On-tap at Brother Burger and the Marvellous Brew during Good Beer Week 2013.
Pours a slightly red-tinged amber hue, with some very mild hazing. Body is decently weighted. Head forms a just creamy-white solid ring, with some film across the top. Very solid, intricate lacing. Overall, it looks good.
Quite sweet on the nose. Lots of malt, butterscotch and toffee, cut with some green, slightly fruity hops and a little pine fragrance. But really, the sweetness wins out. It's not bad, but very sweet.
Light malt on the front of the palate too, with a slightly balancing stewed orange character. Caramel through the middle, with a crescendo in the hop character that leads to a bitter, spicy, almost hot hop character on the back. Some resiny characters stick through to the aftertaste. Feel is full-bodied and strong.
It's a bit heavy to drink a lot of. The sweetness is a bit heavy and the malt and hops do tend to work against each other somewhat. But there are things to enjoy in it nonetheless.
500mL bottle from The Beer Cellar, NZ, via mulder1010
Ruby mahogany with a somewhat reluctant beige head that dissipates over a couple of minutes to a minimal collar.
Very approachable and clean candied citrus and resinous pine, elevated by that idiosyncratic caramelised nuttiness and baked toffee goodness that sets hoppy Red Ales apart from their ubiquitous IPA counterparts.

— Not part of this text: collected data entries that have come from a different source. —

Relaxed structures: Mg2CdGeS4

Biaxial strain was applied to Mg2CdGeS4 in the (001) plane. Positive strain is tensile. Indices refer to the conventional cell of the ordered crystal (Cm). On the tetragonal axes of the simpler crystal in which S and Ge aren't told apart, (001) is of the type {001}. The atoms and the rest of the lattice relaxed, so that the only stress is the imposed one.

Mg2CdGeS4 (Cm), relaxed in r2SCAN+rVV10 (VASP) (doubtful: two programs disagree under rev-vdW-DF2):
{"group": "Cm", "cell": {"a": 5.317, "b": 5.304, "c": 10.688, "beta": 90.17}, "sites": [["Cd", "2a", 0.1304, 0.5, 0.2369], ["Ge", "2a", 0.1206, 0, 0.9775], ["Mg", "2a", 0.1329, 0, 0.4918], ["Mg", "2a", 0.1368, 0.5, 0.7363], ["S", "2a", 0.1326, 0, 0.2536], ["S", "2a", 0.1337, 0.5, 0.5014], ["S", "2a", 0.1386, 0, 0.7409], ["S", "2a", 0.1576, 0.5, 0.9786]]}

Mg2CdGeS4 (Cm), +1% biaxial strain in the (001) plane, relaxed in r2SCAN+rVV10 (VASP):
{"group": "Cm", "cell": {"a": 5.369, "b": 5.357, "c": 10.625, "beta": 90.19}, "sites": [["Cd", "2a", 0.1292, 0.5, 0.2385], ["Ge", "2a", 0.1192, 0, 0.9783], ["Mg", "2a", 0.1322, 0, 0.4919], ["Mg", "2a", 0.1364, 0.5, 0.7363], ["S", "2a", 0.1322, 0, 0.2528], ["S", "2a", 0.1335, 0.5, 0.5004], ["S", "2a", 0.1391, 0, 0.7397], ["S", "2a", 0.1613, 0.5, 0.9789]]}

Mg2CdGeS4 (Cm), +1% biaxial strain in the (001) plane, relaxed in rev-vdW-DF2 (VASP):
{"group": "Cm", "cell": {"a": 5.388, "b": 5.382, "c": 10.652, "beta": 90.14}, "sites": [["Cd", "2a", 0.1308, 0.5, 0.2388], ["Ge", "2a", 0.1231, 0, 0.9806], ["Mg", "2a", 0.1333, 0, 0.492], ["Mg", "2a", 0.1362, 0.5, 0.7364], ["S", "2a", 0.1332, 0, 0.2518], ["S", "2a", 0.1343, 0.5, 0.4994], ["S", "2a", 0.1384, 0, 0.7386], ["S", "2a", 0.1539, 0.5, 0.9794]]}

Mg2CdGeS4 (Cm), +1% biaxial strain in the (001) plane, relaxed in vdW-DF-C09 (SIESTA) (doubtful):
{"group": "Cm", "cell": {"a": 5.373, "b": 5.374, "c": 10.617, "beta": 90.08}, "sites": [["Cd", "2a", 0.1326, 0.5, 0.2385], ["Ge", "2a", 0.1303, 0, 0.9848], ["Mg", "2a", 0.1347, 0, 0.4911], ["Mg", "2a", 0.1352, 0.5, 0.7372], ["S", "2a", 0.1341, 0, 0.2485], ["S", "2a", 0.1349, 0.5, 0.496], ["S", "2a", 0.1365, 0, 0.7385], ["S", "2a", 0.1448, 0.5, 0.9823]]}

Mg2CdGeS4 (Cm), +2% biaxial strain in the (001) plane, relaxed in r2SCAN+rVV10 (VASP):
{"group": "Cm", "cell": {"a": 5.423, "b": 5.41, "c": 10.569, "beta": 90.21}, "sites": [["Cd", "2a", 0.1281, 0.5, 0.2396], ["Ge", "2a", 0.1175, 0, 0.9791], ["Mg", "2a", 0.1314, 0, 0.492], ["Mg", "2a", 0.1356, 0.5, 0.7362], ["S", "2a", 0.1322, 0, 0.2523], ["S", "2a", 0.1337, 0.5, 0.4997], ["S", "2a", 0.1399, 0, 0.7387], ["S", "2a", 0.1646, 0.5, 0.9793]]}

Mg2CdGeS4 (Cm), +2% biaxial strain in the (001) plane, relaxed in rev-vdW-DF2 (VASP):
{"group": "Cm", "cell": {"a": 5.441, "b": 5.435, "c": 10.6, "beta": 90.17}, "sites": [["Cd", "2a", 0.1294, 0.5, 0.2397], ["Ge", "2a", 0.1209, 0, 0.9811], ["Mg", "2a", 0.1327, 0, 0.4921], ["Mg", "2a", 0.1355, 0.5, 0.7363], ["S", "2a", 0.1331, 0, 0.2515], ["S", "2a", 0.1345, 0.5, 0.4988], ["S", "2a", 0.1393, 0, 0.7378], ["S", "2a", 0.1576, 0.5, 0.9797]]}

Mg2CdGeS4 (Cm), +2% biaxial strain in the (001) plane, relaxed in vdW-DF-C09 (SIESTA) (doubtful):
{"group": "Cm", "cell": {"a": 5.426, "b": 5.427, "c": 10.575, "beta": 90.15}, "sites": [["Cd", "2a", 0.1302, 0.5, 0.2389], ["Ge", "2a", 0.1277, 0, 0.9855], ["Mg", "2a", 0.1338, 0, 0.4912], ["Mg", "2a", 0.1352, 0.5, 0.7371], ["S", "2a", 0.1331, 0, 0.2483], ["S", "2a", 0.1344, 0.5, 0.4955], ["S", "2a", 0.1374, 0, 0.7378], ["S", "2a", 0.1513, 0.5, 0.9826]]}

Mg2CdGeS4 (Cm), +3% biaxial strain in the (001) plane, relaxed in r2SCAN+rVV10 (VASP) (doubtful: two programs disagree under rev-vdW-DF2):
{"group": "Cm", "cell": {"a": 5.476, "b": 5.463, "c": 10.516, "beta": 90.21}, "sites": [["Cd", "2a", 0.1268, 0.5, 0.2403], ["Ge", "2a", 0.1158, 0, 0.9797], ["Mg", "2a", 0.1301, 0, 0.4921], ["Mg", "2a", 0.1342, 0.5, 0.7361], ["S", "2a", 0.1326, 0, 0.252], ["S", "2a", 0.1346, 0.5, 0.4991], ["S", "2a", 0.1412, 0, 0.738], ["S", "2a", 0.1679, 0.5, 0.9796]]}

Mg2CdGeS4 (Cm), +3% biaxial strain in the (001) plane, relaxed in rev-vdW-DF2 (VASP) (doubtful: two programs disagree under rev-vdW-DF2):
{"group": "Cm", "cell": {"a": 5.495, "b": 5.488, "c": 10.552, "beta": 90.19}, "sites": [["Cd", "2a", 0.1272, 0.5, 0.2403], ["Ge", "2a", 0.1182, 0, 0.9816], ["Mg", "2a", 0.1312, 0, 0.4921], ["Mg", "2a", 0.134, 0.5, 0.7362], ["S", "2a", 0.1331, 0, 0.2513], ["S", "2a", 0.1353, 0.5, 0.4983], ["S", "2a", 0.1409, 0, 0.7371], ["S", "2a", 0.1631, 0.5, 0.98]]}

Mg2CdGeS4 (Cm), +3% biaxial strain in the (001) plane, relaxed in vdW-DF-C09 (SIESTA) (doubtful):
{"group": "Cm", "cell": {"a": 5.479, "b": 5.481, "c": 10.532, "beta": 90.16}, "sites": [["Cd", "2a", 0.3717, 0, 0.7607], ["Ge", "2a", 0.3755, 0.5, 0.0139], ["Mg", "2a", 0.3656, 0, 0.2631], ["Mg", "2a", 0.3672, 0.5, 0.5087], ["S", "2a", 0.3438, 0, 0.0171], ["S", "2a", 0.3612, 0.5, 0.2628], ["S", "2a", 0.3652, 0, 0.505], ["S", "2a", 0.3667, 0.5, 0.7517]]}

Mg2CdGeS4 (Cm), +3% biaxial strain in the (001) plane, other dimensions held, relaxed in r2SCAN+rVV10 (VASP):
{"group": "Cm", "cell": {"a": 5.476, "b": 5.463, "c": 10.686, "beta": 90.17}, "sites": [["Cd", "2a", 0.1289, 0.5, 0.2402], ["Ge", "2a", 0.1138, 0, 0.9768], ["Mg", "2a", 0.131, 0, 0.4918], ["Mg", "2a", 0.1347, 0.5, 0.7359], ["S", "2a", 0.1333, 0, 0.254], ["S", "2a", 0.1343, 0.5, 0.5008], ["S", "2a", 0.1402, 0, 0.7391], ["S", "2a", 0.1668, 0.5, 0.9784]]}

Mg2CdGeS4 (Cm), +3% biaxial strain in the (001) plane, other dimensions held, relaxed in rev-vdW-DF2 (VASP):
{"group": "Cm", "cell": {"a": 5.495, "b": 5.488, "c": 10.711, "beta": 90.11}, "sites": [["Cd", "2a", 0.1293, 0.5, 0.2403], ["Ge", "2a", 0.1169, 0, 0.9792], ["Mg", "2a", 0.1319, 0, 0.4919], ["Mg", "2a", 0.1346, 0.5, 0.7361], ["S", "2a", 0.1338, 0, 0.2527], ["S", "2a", 0.1349, 0.5, 0.4997], ["S", "2a", 0.1401, 0, 0.738], ["S", "2a", 0.1617, 0.5, 0.979]]}

Mg2CdGeS4 (Cm), +3% biaxial strain in the (001) plane, other dimensions held, relaxed in vdW-DF-C09 (SIESTA) (doubtful):
{"group": "Cm", "cell": {"a": 5.479, "b": 5.481, "c": 10.662, "beta": 90.01}, "sites": [["Cd", "2a", 0.3698, 0, 0.7608], ["Ge", "2a", 0.377, 0.5, 0.0152], ["Mg", "2a", 0.3651, 0, 0.2631], ["Mg", "2a", 0.3675, 0.5, 0.509], ["S", "2a", 0.3446, 0, 0.0174], ["S", "2a", 0.3617, 0.5, 0.2622], ["S", "2a", 0.3654, 0, 0.5043], ["S", "2a", 0.3657, 0.5, 0.751]]}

There's some subtle complexity there too, with mild hints of balsamic and sour cherry.
Flavours are less sweet than I expected. The pine resin character ramps up and combines seamlessly with the deep and refined brandied caramel notes, before the malt backbone slowly makes way for a very crisp spearmint bitterness. Very solid.
Feel is pretty light, however spritely carbonation spreads the bitterness quickly across the palate, which then endures at a moderate level for an unexpectedly long time.
Elegant and unblemished American Red Ale, which I could so easily have rated higher, but being a favourite style of mine I'm wary of my subjective bias.